Bollito di verdure (Italian Mixed Boiled Vegetables)

In secondi piatti, summer by Frank15 Comments

Grilled vegetables are fantastic, but almost equally popular for a light Italian summer meal are mixed boiled vegetables (or even better, steamed) allowed to cool and simply dressed with olive oil and seasoned with salt, or—for a richer taste—homemade mayonnaise. If boiled vegetables sound boring to you, then you need to think again. If you cook and season them just right, you can bring out the pure, essential taste of each vegetable. A dish for true veggie lovers!

The choice of vegetables is yours, although some vegetables, the firmer ones, are better suited to this simple treatment than others (for details, see Notes below). Just make sure you are careful to cook them to just the right degree of doneness, to bring out their ideal taste and texture.

Ingredients

Serves 4-6

  • An assortment of seasonal vegetables (see Notes), peeled and trimmed and cut into large pieces
  • Salt
  • Olive Oil

Optional:

Directions

Plunge your vegetables into a large pot of briskly boiled, well-salted water. Let them cook just until they are fully tender but still having some bite, neither ‘crisp-tender’ nor mushy. Vegetables will cook at different rates, depending on size and type, so remove them with tongs or a skimmer as they reach their ideal point of doneness. Drain them in a colander placed inside a bowl and let them sit to dry out completely. (Nothing worse than soggy veggies!)

  

When all the vegetables are done, let them sit until in the colander they have reached room temperature and are perfectly dry. Then arrange them on a plate or serving platter. Drizzle with a generous amount of olive oil, making sure to cover them all so they glisten. Then sprinkle with the best quality sea salt you have and, if you like, some finely chopped herbs.  If you are in the mood for something richer, nap the vegetables with some homemade mayonnaise, made rather loose so it is pourable, over some or all of the vegetables. Or serve separately in a bowl, so each diner can use as much or as little as they like.

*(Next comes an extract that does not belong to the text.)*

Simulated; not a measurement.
{"formula": "Ag2CdSiS4", "space_group": "Pmn2_1", "property": "barrier to an ion's migration", "of": {"ion": "Ag", "charge": 1, "mechanism": "interstitial", "path": "the easiest"}, "method": {"name": "HSE06 in a supercell, on paths from nudged elastic bands in the learned potential PET-MAD", "program": "The DFT code, with UPET 0.3.1 and ASE 3.30 for the paths", "known_error": "In our tests on 21 barriers of charged defects in insulators, nearly all of them vacancies, HSE06 missed the measured one by 0.16 eV on average and was too low in 17, where r²SCAN missed by 0.13 eV."}, "notes": ["The barrier is the least energy, above the lowest form of one isolated interstitial, at which the hops that were found join into an endless path. The energy to make the interstitial, its binding to other defects, and zero-point motion are left out.", "The supercell has 64 atoms and repeats every 12.3 Å, with the crystal's lattice held. The interstitial is made by adding Ag⁺, against a uniform background charge, so no polaron goes with it. The lattice is r²SCAN's, and HSE06's own could give another barrier. The potential has no notion of charge, so its own energies may be those of another charge.", "The potential's own values, the hops' lengths and the size corrections come from structures that the learned potential PET-MAD relaxed and DFT didn't. The potential was trained on r²SCAN, and has no notion of charge.", "Each energy has its own size correction, for the strain between the defect and its periodic copies, which the potential finds in a cell of 256 atoms.", "HSE06 samples the supercell's whole zone with one special k-point.", "Fixed settings of the search for hops, unless a run says otherwise: BFGS relaxes the defect's forms to 0.015 eV/Å or for 150 steps, whichever comes first. A band starts with 5 to 9 images between its ends, and has springs of 1 eV/Å² and the improved tangent. FIRE moves it to 0.3 eV/Å or for 25 steps, and then, with its top image climbing and looser limits for the others, to 0.04 eV/Å or for 80 steps. A band that passes a resting place is split there. A top image that hasn't settled is then moved on its own, by BFGS. A hop is given up if its ends relax to other places, if over 0.12 eV/Å is left on its top image, or if an atom jumps over 2.2 Å between images. In a larger cell BFGS relaxes each form and saddle to 0.01 eV/Å or for 110 steps, with a saddle kept from moving along its band. Any band still running 120 minutes into the search is stopped, and so is any relaxation at 180 minutes.", "Fixed settings of DFT's correction of a hop: it takes up to 10 quasi-Newton steps, which start from the potential's force constants and move no atom over 0.2 Å. They end once the next is predicted to change the energy by under 0.02 eV, or 0.06 after the last that is allowed, and that change is added. A saddle whose first forces reach 0.15 eV/Å (rms) is also tested by a step off it, if any step is left. HSE06 takes its own such steps after the semilocal functional's, from that one's geometry and force constants wherever it has settled the cell.", "The remaining notes are on the crystal's structure and ground state.", "r²SCAN puts Cu's and Ag's filled d levels too high, so such a compound's gap is typically 0.6 to 1.1 eV too narrow, and can close."], "caution": "Some of these results are doubtful; see the notes after them.", "values": {"barrier_eV": 0.21, "path_crosses_the_crystal": "in the ac plane", "hops_calculated_in_DFT": [{"between": "form A and form B", "atoms_move_by_Å": [3.01, 1.36], "saddle_above_the_lowest_form_eV": 0.19}, {"between": "form A and form B", "atoms_move_by_Å": [1.72, 1.43], "saddle_above_the_lowest_form_eV": 0.21}, {"between": "form A and form A", "atoms_move_by_Å": [3.07, 2.67], "saddle_above_the_lowest_form_eV": 0.22}], "energy_above_the_lowest_form_eV": {"form A": 0.0, "form B": 0.15}, "neighbours_of_the_ion_that_moves_farthest": {"at_the_limiting_saddle": "2 S at 2.40 Å and 1 Cd at 3.20 Å", "nearest_other_atom_there": "Ag at 2.79 Å", "nearest_S_there_had_they_not_moved": "2.20 to 2.25 Å"}, "size_correction_in_the_barrier_eV": -0.03, "by_the_learned_potential_alone": {"barrier_eV": 0.21, "energies_along_the_limiting_hop_without_size_correction_eV": [0.0, 0.01, 0.15, 0.22, 0.23, 0.24, 0.21], "limiting_hop_bows_by_Å": 0.3}}, "structure": {"cell": {"a": 7.649, "b": 7.043, "c": 6.607}, "sites": [["Ag", "4b", 0.2397, 0.1732, 0], ["Cd", "2a", 0, 0.3631, 0.4813], ["Si", "2a", 0, 0.6766, 0.9833], ["S", "2a", 0, 0.3945, 0.8677], ["S", "2a", 0, 0.6814, 0.3056], ["S", "4b", 0.2263, 0.828, 0.8799]], "relaxed_in": "r²SCAN", "starting_structure": "a calculated one from the Materials Cloud three-dimensional crystals database, as copied in the data set Massive Atomic Diversity"}, "ground_state": {"method": "r²SCAN", "program": "dft", "energy_above_hull_meV_per_atom": 0, "magnetic_order": "none"}, "notes_on_the_results": {"notes": ["As the potential relaxes it, without DFT, the interstitial can rest in several forms. Form A is at (0.00, 0.04, 0.66), with 5 S at 2.76 to 2.97 Å and 1 Cd at 2.90 Å. Form B, which is 0.17 eV higher, is a pair of Ag atoms 2.77 Å apart, in place of one on a site of Ag. Form C, which is 0.26 eV higher, is at (0.00, 0.00, 0.23), with 3 S at 2.55 to 2.66 Å and 1 Si at 2.94 Å. Form D, which is 0.31 eV higher, is at (0.24, 0.50, 0.20), with 4 S at 2.56 to 2.90 Å and 2 Si at 2.77 to 3.10 Å.", "For comparison, r²SCAN by the DFT code puts the limiting saddle 0.24 eV above the same form of the interstitial, with the same correction for the cell's size, where HSE06 has 0.21.", "On the interstitial as r²SCAN had relaxed it, HSE06 found forces of 0.08 eV/Å (rms), and took 1 step, which moved atoms by up to 0.08 Å. On the saddle as r²SCAN had relaxed it, HSE06 found forces of 0.09 eV/Å (rms), and took 1 step, which moved atoms by up to 0.10 Å.", "In the supercell the potential has 0.20 eV for the saddle that limits its own easiest path, and on the same structures, with no atom moved, a second potential, PET-OMat, has 0.22 eV.", "The search follows a limited number of forms and hops, and can miss a lower path. Of 31 candidate hops, 29 were followed to a saddle, and 12 of those proved to be several hops in a row."]}, "run_times": {"this_property": ["HSE06 single point, 11 runs: from 24 s (16 atoms, 3×3×3 k-mesh) to 87 s (65 atoms, 1 k-point, charged cell) on 16 vCPUs (AMD EPYC), summing to 11 min.", "r²SCAN single point, 11 runs: from 16 s (16 atoms, 3×3×3 k-mesh) to 37 s (65 atoms, 1 k-point, charged cell) on 4 vCPUs (AMD EPYC), summing to 5.7 min.", "The learned potential PET-MAD, relaxations and nudged elastic bands for an interstitial's hops (65 atoms, at least 29 paths, minima and saddles relaxed again with 257 atoms): 29 min on 16 vCPUs (AMD EPYC).", "The learned potential PET-MAD, finite-difference Hessian to precondition DFT's steps, 5 runs (65 atoms): 33 to 37 s each on 4 vCPUs (Intel Xeon), summing to 2.9 min.", "Together these used 11 vCPU-hours."]}}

Mixed Boiled Vegetables (with mayo)

 Notes

Mixed Boiled Vegetables is obviously just about as simple a dish as you can find, but like many simple dishes, it can be hard to get just right. The very simplicity of the dish means there is nowhere to hide, and not much room for error. The main trick of the dish is making sure the veggies are cooked to just the right degree of doneness. Italians like their vegetables fully cooked (not crisp-tender in the Asian fashion) but not mushy. The veggies should still have some bite to them without actually being hard to the tooth. As soon as their done, remove the vegetables and drain them. (No need to ‘refresh’ them in the French manner; they’ll be fine if they have a short ‘rest’ while they drain and cool off naturally.) Cooked this way, your vegetables should not be at all soggy, but to be doubly sure, instead of boiling, you can also steam the vegetables, which produces an even finer result.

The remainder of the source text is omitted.